A long-debated proposal for an ambitious and controversial resort just outside the entrance to Mount Rainier National Park is drawing renewed scrutiny as developers say they’re close to finally breaking ground on the project.
The Park Junction Resort is a 420-acre plan that includes an 18-hole golf course, a 270-room lodge, a conference center, tennis courts, swimming pools and a spa, restaurants, 300 condominiums, a retail center and 120 employee housing units, among other construction. The project, located between Elbe and Ashford, has been in various stages of the bureaucratic process since it was first proposed in 1994, and a status hearing on the proposal July 31 has led many on either side of the proposal to weigh in yet again.
According to project manager Sylvia Cleaver, Park Junction is awaiting approval of its wetland mitigation proposal with the county, the final step before it can move forward with the development.
“We had many many environmental issues that we had to overcome,” she said. “One of them was wetlands, because we have been a little bit stalled in getting approval from the county on our wetland mitigation. Now we’ve reached an agreement and we’ll be able to go forward. We expect to pick up our permit just a couple of weeks after the hearing.”
The July hearing was to provide Pierce County with a review of progress on the development, a procedure that was supposed to take place every three years following the approval of the master-planned resort in 2001. The last status hearing took place in 2014.
The project has been in bureaucratic limbo since it was first proposed in 1994, with various appeals from local and environmental groups slowing progress. Attorney Robert Mack, with the firm Smith Alling, has long been involved in legal opposition to the project. He said recent setbacks are due to the developers’ inability to find financing for the project, rather than regulatory battles.
According to Mack, opponents want the county to reconsider the project, because the initial approval was granted based on conditions that are now outdated.
“Essentially our argument now is whatever review was given to it over 15 years ago was based on environmental documents and studies that are over 20 years old, because they were prepared before the hearing,” he said. “The traffic impact study was done in the late 1990s. Many of the assumptions in that study no longer exist. The development has taken so long to be built that we think those analyses need to be revisited and updated.”

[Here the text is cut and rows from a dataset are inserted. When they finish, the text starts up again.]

# Values estimated by a neural network for materials that may not exist (not first-principles results)

an ML model of the study of a defect (r2SCAN+rVV10, against HSE06's band edges) run on InMg2AgSe4 (#8), Cu interstitial (remark: further charges may be stable) finished: defect's formation energy in mid-gap, under the growth that favours it = 0.77 eV
ML-r2SCAN+rVV10 with HSE06 band edges run on SiTeS (#154), S-site B, optimal growth conditions for forming the defect (remark: further charges may be stable) finished: formation energy with Fermi level in mid gap = 2.31 eV
ML-r2SCAN+rVV10 with HSE06 band edges run on SnAu2ZnS4 (#12), Sn-site Ca, optimal growth conditions for forming the defect (remark: further charges may be stable) finished: formation energy with Fermi level in mid gap = 1.85 eV
an ML model of the study of a defect (r2SCAN, against HSE06's band edges) run on MoTcMg2Ca2O8 (#8), H interstitial (remark: further charges may be stable) finished: defect's formation energy in mid-gap, under the growth that favours it = 0.78 eV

At the ML-HSE06 level, amorphous Si-Y-Al-Sr-O (cation ratio Si:Y:Al:Sr = 75:15:6:4) (remark: a learned potential made the glass) shows a predicted energy gap including band tails of 5.9 eV.

At the ML-r2SCAN level, a (10-10)-oriented surface of EuCuGe (P6₃/mmc) shows a surface energy γ of 1.3 J m⁻².

According to ML-r2SCAN+rVV10, the gold(001)/aluminum nitride (10−10) interface (remark: this method failed a lab check) has a separation work of 1.9 J m⁻².

At the ML-HSE06+SOC level, In0.625Al0.0625Ga0.3125As/In0.1875Al0.0625Ga0.75As on InP(001) (remark: this method failed a lab check) shows a conduction band offset of In₀.₁₈₇₅Al₀.₀₆₂₅Ga₀.₇₅As with respect to In₀.₆₂₅Al₀.₀₆₂₅Ga₀.₃₁₂₅As of 0.2 eV.

According to ML-r2SCAN, SiZn (Pm-3m) (remark: without LO-TO splitting) has a highest-frequency Γ mode without LO–TO splitting of 253 1/cm.

At the ML-r2SCAN level, SrCaW₂O₈ (I-4) shows a low-frequency dielectric constant of 10.

At the ML-r2SCAN level, a dilute Zr impurity in Hf (P6₃/mmc) shows a dissolution energy from the elemental solute of 0.1 eV.

According to ML-r2SCAN with hybrid band edges, amorphous Hf0.8Sm0.2O1.9 on 4H-SiC (remark: a learned potential made the glass; this method failed a lab check; 4f levels left out) has a conduction band offset of Hf₀.₈Sm₀.₂O₁.₉ with respect to 4H-SiC of 0.7 eV.

According to ML-r2SCAN+rVV10 with HSE06 band edges, antisite As on the In sublattice in YIn₅As₆ (Cm) (remark: further charges may be stable) has a (+/0) charge transition level above the VBM of 0.6 eV.

At the ML-r2SCAN+rVV10 level, amorphous Si-Hf-Al-O (cation ratio Si:Hf:Al = 41:35:24) (remark: a learned potential made the glass) shows a mass density (ρ) of 4.9 g cm⁻³.

At the ML-r2SCAN+rVV10 level, the nickel monoaluminide (110)/lithium tantalate (10−10) interface (remark: this method failed a lab check) shows a separation work of 1.0 J m⁻².

At the ML-r2SCAN+U and HSE06 level, BaNiF₄ (Cmc2₁) shows an electronic dielectric constant of 2.4.

At the ML-HSE06+SOC level, the zinc telluride/HgₓMg₁₋ₓSe (x = 0.25) heterojunction (substrate: Hg₀.₂₅Mg₀.₇₅Se(001)) (remark: this method failed a lab check) shows a valence band offset of ZnTe with respect to Hg₀.₂₅Mg₀.₇₅Se of 1.3 eV.

At the ML-r2SCAN level, ZnBeS2 (P41212) (at 300 K) shows a κ_lat without phonon-isotope scattering of 15 W m-1 K-1.

According to ML-r2SCAN+rVV10, LiCd2Al5Te10 (P1) has a modulus of rigidity (G) of 17 GPa.

At the ML-r2SCAN level, La₄RuAu₁₂ (Im-3m) shows a predicted band-gap energy of 0.0 eV.

At the ML-DD-r2SCANH with spin-orbit coupling level, Zn₂₄MoW₇N₃₂ (C2/m) shows a predicted band-gap energy of 3.1 eV.

According to ML-r2SCAN+rVV10 with HSE06 band edges, the rhombohedral MgPSe₃(0001)/hexagonal beryllium oxide (0001)B interface, fit 3 has a valence band offset of MgPSe₃ with respect to BeO of 1.1 eV.

According to ML-r2SCAN+rVV10 with HSE06 band edges, the ruthenium(11-20)/1L WSi₂N₄ junction (remark: this method failed a lab check) has an n-SBH of 0.6 eV.

At the ML-r2SCAN, quasi-harmonic to first order level, Fe₃P (Pm-3m) shows a r²SCAN orientation-averaged coefficient of linear thermal expansion at 300 K of 13 ppm/°C.

At the ML-r2SCAN+rVV10 with HSE06 band edges level, the cubic silicon(110)/CaSnS₃(10-14) [R-3] interface shows a valence band offset of Si with respect to CaSnS₃ of 1.8 eV.

According to ML-r2SCAN, amorphous Te-Ca-Ti-O (cation ratio Te:Ca:Ti = 67:29:4) (remark: a learned potential made the glass) has a total dielectric constant (electronic + ionic) of 17.

At the ML-r2SCAN level, a dilute Ga impurity in fcc Pd shows a dissolution energy from the elemental solute of -2.0 eV.

At the ML-r2SCAN+U level, MgO₂ (I-42d) shows a formation enthalpy of -1.8 eV/atom.

At the ML-r2SCAN level, one gold and one palladium atom with their lattice sites swapped in CaAuPd₃ (I4mm) (charge: 0) shows a close anti-site pair energy of 0.0 eV.

According to ML-HSE06+SOC, the InAs₁₋ₓSbₓ (x = 0.125)/ZnₓCd₁₋ₓTe (x = 0.5625) heterojunction (substrate: InAs₀.₅P₀.₅(001)) (remark: this method failed a lab check) has a conduction band offset of Zn₀.₅₆₂₅Cd₀.₄₃₇₅Te with respect to InAs₀.₈₇₅Sb₀.₁₂₅ of 1.3 eV.

According to ML-r2SCAN, ZrCuAu₂ (P4/mmm) has a plasma energy of 5.8 eV.

At the ML-r2SCAN level, Ca₃InB (Pm-3m) shows a plasma energy of 3.4 eV.

According to ML-r2SCAN, amorphous germanium-selenium-sulfur (3 at.% Ge, 45 at.% Se and 52 at.% S) (remark: a learned potential made the glass) has a total dielectric constant (electronic + ionic) of 5.9.

According to ML-r2SCAN+rVV10, tetragonal lanthanum copper oxysulfide (102) with a cubic potassium fluoride (100) overlayer, fit 2 (remark: this method failed a lab check) has an ideal work of separation (W_sep) of 0.5 J m⁻².

At the ML-r2SCAN+rVV10 level, amorphous Al-Ti-Pb-O (cation ratio Al:Ti:Pb = 52:28:20) (remark: a learned potential made the glass) shows a mass density (ρ) of 4.7 g cm⁻³.

At the ML-r2SCAN and HSE06 level, Ca₂InRuO₆ (C2/m) shows a low-frequency dielectric constant of 22.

Mack said opposition is based on a number of factors, including traffic, habitat and wetlands, water rights and wildlife. In general, though, many feel the large development does not fit with the quiet rural nature of the Elbe and Ashford area.
A post on the Ashford Heads Up Facebook group drew 92 comments on the proposal, with some saying the development would bring much-needed jobs and others expressing concern about its impact on the community.
Local business owner Gayle Adams, a well-known figure in the area, is the majority owner and managing partner for Park Junction, which Cleaver estimated will be a $200 million project. Once ground is broken, she said, it will take at least five years to complete the resort.
“We can’t possibly do it quicker than that,” Cleaver said. “Most likely it will be more than that.”
Cleaver said Park Junction will employ close to 300 workers, making it a vital project for the community.
“Every high school senior has to leave the area because there is no place for them to work,” she said. “They love it, they want to stay there, but there is no choice because there are no jobs.”
She also downplayed concerns about overcrowding in the area.
“I’m not sure that we will make any more impact than the 2 million people who go to the park (annually),” she said. “All 2 million of those people are not going to be stopping at the resort. I’m not sure I see an impact that would take away from the quiet pristine part of the valley.”
Mack said the time it has taken to move forward on construction has called into question the economic feasibility of Park Junction, and again stressed that the delays should require a new review.
“Some of the original conditions have not been met and now cannot be met, because the developers sold some of the property up there that counted for wetlands mitigation,” he said. “The market has decided this project is not financially feasible. It’s taken so long that the background information has changed significantly.”
Cleaver said the project is now much closer to moving forward, despite the long process leading up to the current situation.
“We’re hoping that we’re on good ground here and that we’ll be able to start,” she said. “When that first bulldozer goes forward, then I will be excited.”